Exercise objective: Return, from the lines below, each one that includes the word "axis".

Exercise data:
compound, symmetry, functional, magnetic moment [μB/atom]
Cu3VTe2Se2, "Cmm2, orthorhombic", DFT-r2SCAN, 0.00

* * *

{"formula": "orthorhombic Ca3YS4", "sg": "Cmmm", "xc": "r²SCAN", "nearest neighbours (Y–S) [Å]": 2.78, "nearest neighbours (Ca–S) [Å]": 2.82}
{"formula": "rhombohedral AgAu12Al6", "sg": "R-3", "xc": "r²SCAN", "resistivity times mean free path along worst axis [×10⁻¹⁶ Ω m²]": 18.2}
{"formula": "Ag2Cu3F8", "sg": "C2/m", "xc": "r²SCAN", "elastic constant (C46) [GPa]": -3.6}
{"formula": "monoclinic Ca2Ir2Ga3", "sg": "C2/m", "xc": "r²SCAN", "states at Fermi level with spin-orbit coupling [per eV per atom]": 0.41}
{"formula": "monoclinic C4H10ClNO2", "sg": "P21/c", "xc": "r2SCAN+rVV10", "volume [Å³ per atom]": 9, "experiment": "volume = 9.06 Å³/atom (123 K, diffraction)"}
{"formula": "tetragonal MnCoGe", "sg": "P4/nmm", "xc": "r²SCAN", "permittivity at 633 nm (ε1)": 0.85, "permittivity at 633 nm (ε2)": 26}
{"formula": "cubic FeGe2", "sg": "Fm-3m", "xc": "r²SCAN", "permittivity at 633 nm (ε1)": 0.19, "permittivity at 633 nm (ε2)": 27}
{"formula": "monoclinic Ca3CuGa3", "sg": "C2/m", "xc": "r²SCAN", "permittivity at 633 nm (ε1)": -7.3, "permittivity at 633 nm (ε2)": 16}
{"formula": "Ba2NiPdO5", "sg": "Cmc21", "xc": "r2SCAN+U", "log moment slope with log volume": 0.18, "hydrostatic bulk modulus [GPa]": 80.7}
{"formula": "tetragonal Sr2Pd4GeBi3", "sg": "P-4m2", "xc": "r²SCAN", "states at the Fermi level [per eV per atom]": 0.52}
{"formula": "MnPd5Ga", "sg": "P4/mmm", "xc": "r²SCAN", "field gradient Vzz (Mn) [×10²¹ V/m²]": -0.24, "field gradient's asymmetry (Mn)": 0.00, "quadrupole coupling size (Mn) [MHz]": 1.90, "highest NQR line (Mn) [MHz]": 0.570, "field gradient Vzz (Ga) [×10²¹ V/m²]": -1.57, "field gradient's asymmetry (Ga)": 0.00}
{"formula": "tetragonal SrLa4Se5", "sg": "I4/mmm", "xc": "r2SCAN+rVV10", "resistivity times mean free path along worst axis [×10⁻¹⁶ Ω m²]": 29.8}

Task output:
{"formula": "rhombohedral AgAu12Al6", "sg": "R-3", "xc": "r²SCAN", "resistivity times mean free path along worst axis [×10⁻¹⁶ Ω m²]": 18.2}
{"formula": "tetragonal SrLa4Se5", "sg": "I4/mmm", "xc": "r2SCAN+rVV10", "resistivity times mean free path along worst axis [×10⁻¹⁶ Ω m²]": 29.8}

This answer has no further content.